Text passage:

_ _ _ _

From: Aaron Conole <aconole@redhat.com>
To: Sebastian Andrzej Siewior <bigeasy@linutronix.de>
Cc: netdev@vger.kernel.org, linux-rt-devel@lists.linux.dev,
"David S. Miller" <davem@davemloft.net>,
Eric Dumazet <edumazet@google.com>,
Jakub Kicinski <kuba@kernel.org>,
Paolo Abeni <pabeni@redhat.com>,
Simon Horman <horms@kernel.org>,
Thomas Gleixner <tglx@linutronix.de>,
Eelco Chaudron <echaudro@redhat.com>,
Ilya Maximets <i.maximets@ovn.org>,
dev@openvswitch.org
Subject: Re: [PATCH net-next v2 12/18] openvswitch: Move ovs_frag_data_storage into the struct ovs_pcpu_storage
Date: Tue, 15 Apr 2025 12:26:13 -0400 [thread overview]
Message-ID: <f7tbjsxfl22.fsf@redhat.com> (raw)
In-Reply-To: <20250414160754.503321-13-bigeasy@linutronix.de> (Sebastian Andrzej Siewior's message of "Mon, 14 Apr 2025 18:07:48 +0200")
Sebastian Andrzej Siewior <bigeasy@linutronix.de> writes:
> ovs_frag_data_storage is a per-CPU variable and relies on disabled BH for its
> locking. Without per-CPU locking in local_bh_disable() on PREEMPT_RT
> this data structure requires explicit locking.
>
> Move ovs_frag_data_storage into the struct ovs_pcpu_storage which already
> provides locking for the structure.

_ _ _ _

What is expected:
Decide whether each statement below agrees with the email about moving ovs_frag_data_storage. For each one, reply yes or no and quote the deciding words of the email exactly.
1. The variable ovs_frag_data_storage is per-CPU.
2. On PREEMPT_RT, without per-CPU locking in local_bh_disable(), the data structure needs no explicit locking.
3. The struct ovs_pcpu_storage already provides locking for the structure.

The data:
_ _ _ _

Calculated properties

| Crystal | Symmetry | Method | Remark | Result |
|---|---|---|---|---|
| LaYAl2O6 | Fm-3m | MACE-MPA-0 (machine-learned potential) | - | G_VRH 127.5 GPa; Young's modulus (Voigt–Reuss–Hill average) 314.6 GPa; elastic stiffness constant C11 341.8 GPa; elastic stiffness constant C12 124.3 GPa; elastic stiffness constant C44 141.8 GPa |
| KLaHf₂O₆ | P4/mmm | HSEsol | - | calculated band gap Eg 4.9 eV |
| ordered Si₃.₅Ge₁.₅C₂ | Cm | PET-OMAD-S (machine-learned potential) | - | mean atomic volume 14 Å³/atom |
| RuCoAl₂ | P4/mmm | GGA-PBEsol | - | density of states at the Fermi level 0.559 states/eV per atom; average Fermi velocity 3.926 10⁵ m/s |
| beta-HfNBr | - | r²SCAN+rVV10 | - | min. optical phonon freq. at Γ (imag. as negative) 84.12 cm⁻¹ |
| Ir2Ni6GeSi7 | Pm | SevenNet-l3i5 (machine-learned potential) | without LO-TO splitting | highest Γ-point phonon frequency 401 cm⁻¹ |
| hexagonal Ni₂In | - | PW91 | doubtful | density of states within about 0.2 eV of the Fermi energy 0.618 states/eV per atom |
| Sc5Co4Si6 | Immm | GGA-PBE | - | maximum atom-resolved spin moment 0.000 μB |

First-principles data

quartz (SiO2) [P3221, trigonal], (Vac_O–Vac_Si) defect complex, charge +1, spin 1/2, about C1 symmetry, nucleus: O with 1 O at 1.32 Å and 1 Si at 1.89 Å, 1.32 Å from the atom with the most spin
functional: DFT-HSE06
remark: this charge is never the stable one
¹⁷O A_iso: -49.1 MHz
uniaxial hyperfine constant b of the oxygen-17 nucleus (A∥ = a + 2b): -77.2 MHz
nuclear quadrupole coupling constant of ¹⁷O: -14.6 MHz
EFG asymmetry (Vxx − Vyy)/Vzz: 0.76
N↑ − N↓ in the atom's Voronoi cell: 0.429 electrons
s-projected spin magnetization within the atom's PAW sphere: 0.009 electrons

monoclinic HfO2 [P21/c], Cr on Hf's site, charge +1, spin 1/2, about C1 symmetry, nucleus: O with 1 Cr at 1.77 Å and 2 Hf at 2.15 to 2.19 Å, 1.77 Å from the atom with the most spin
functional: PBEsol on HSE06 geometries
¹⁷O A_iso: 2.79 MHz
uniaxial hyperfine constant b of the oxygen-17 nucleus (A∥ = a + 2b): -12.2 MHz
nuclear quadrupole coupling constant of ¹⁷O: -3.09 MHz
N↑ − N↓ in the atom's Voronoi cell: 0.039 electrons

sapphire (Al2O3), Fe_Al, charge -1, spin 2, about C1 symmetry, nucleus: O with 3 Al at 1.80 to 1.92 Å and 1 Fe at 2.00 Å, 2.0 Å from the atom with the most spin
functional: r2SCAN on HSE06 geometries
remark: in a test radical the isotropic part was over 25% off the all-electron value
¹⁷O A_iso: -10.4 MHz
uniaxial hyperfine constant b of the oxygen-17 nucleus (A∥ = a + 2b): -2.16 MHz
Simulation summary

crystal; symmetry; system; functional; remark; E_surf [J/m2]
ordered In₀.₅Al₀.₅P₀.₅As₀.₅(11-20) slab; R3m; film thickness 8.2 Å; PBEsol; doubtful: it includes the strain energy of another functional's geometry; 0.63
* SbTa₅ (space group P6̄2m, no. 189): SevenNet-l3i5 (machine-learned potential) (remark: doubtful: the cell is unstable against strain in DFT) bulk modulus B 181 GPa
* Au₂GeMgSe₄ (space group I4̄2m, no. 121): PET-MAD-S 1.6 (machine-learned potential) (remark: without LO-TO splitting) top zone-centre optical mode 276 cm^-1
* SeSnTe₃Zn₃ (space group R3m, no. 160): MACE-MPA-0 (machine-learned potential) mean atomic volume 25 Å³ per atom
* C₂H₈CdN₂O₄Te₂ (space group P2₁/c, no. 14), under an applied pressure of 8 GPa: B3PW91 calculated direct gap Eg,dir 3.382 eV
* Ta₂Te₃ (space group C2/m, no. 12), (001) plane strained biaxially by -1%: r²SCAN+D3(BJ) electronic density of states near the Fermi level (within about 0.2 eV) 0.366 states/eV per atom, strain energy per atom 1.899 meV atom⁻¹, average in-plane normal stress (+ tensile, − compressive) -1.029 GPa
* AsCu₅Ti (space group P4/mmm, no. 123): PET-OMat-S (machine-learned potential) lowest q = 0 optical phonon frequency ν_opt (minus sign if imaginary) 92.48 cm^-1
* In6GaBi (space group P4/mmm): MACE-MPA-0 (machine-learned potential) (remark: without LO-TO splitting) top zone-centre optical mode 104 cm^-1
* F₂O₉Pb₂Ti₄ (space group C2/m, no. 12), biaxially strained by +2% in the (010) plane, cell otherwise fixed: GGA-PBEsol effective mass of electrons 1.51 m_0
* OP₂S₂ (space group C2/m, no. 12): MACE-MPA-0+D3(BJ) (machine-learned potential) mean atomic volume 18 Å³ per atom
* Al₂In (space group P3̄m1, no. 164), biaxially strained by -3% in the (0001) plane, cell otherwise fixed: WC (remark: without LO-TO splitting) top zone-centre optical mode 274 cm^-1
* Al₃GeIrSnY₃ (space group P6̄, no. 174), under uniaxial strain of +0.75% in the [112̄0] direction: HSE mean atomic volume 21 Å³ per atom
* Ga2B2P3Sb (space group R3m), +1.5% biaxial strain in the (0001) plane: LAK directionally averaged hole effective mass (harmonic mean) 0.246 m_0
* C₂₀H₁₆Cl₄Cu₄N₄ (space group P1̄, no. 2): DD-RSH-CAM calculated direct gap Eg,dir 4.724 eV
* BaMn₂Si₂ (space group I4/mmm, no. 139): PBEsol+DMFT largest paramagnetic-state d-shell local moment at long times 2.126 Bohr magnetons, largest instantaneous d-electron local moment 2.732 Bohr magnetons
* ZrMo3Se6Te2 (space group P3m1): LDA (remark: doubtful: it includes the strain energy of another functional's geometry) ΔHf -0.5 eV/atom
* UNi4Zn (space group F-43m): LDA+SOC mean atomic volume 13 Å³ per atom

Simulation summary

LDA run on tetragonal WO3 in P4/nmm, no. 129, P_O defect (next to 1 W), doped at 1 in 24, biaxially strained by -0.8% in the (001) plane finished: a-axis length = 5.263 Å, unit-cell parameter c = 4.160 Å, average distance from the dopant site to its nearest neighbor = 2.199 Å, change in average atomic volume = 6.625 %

_ _ _ _

Answer for this exercise:
1. Yes: "ovs_frag_data_storage is a per-CPU variable"
2. No: "this data structure requires explicit locking"
3. Yes: "provides locking for the structure"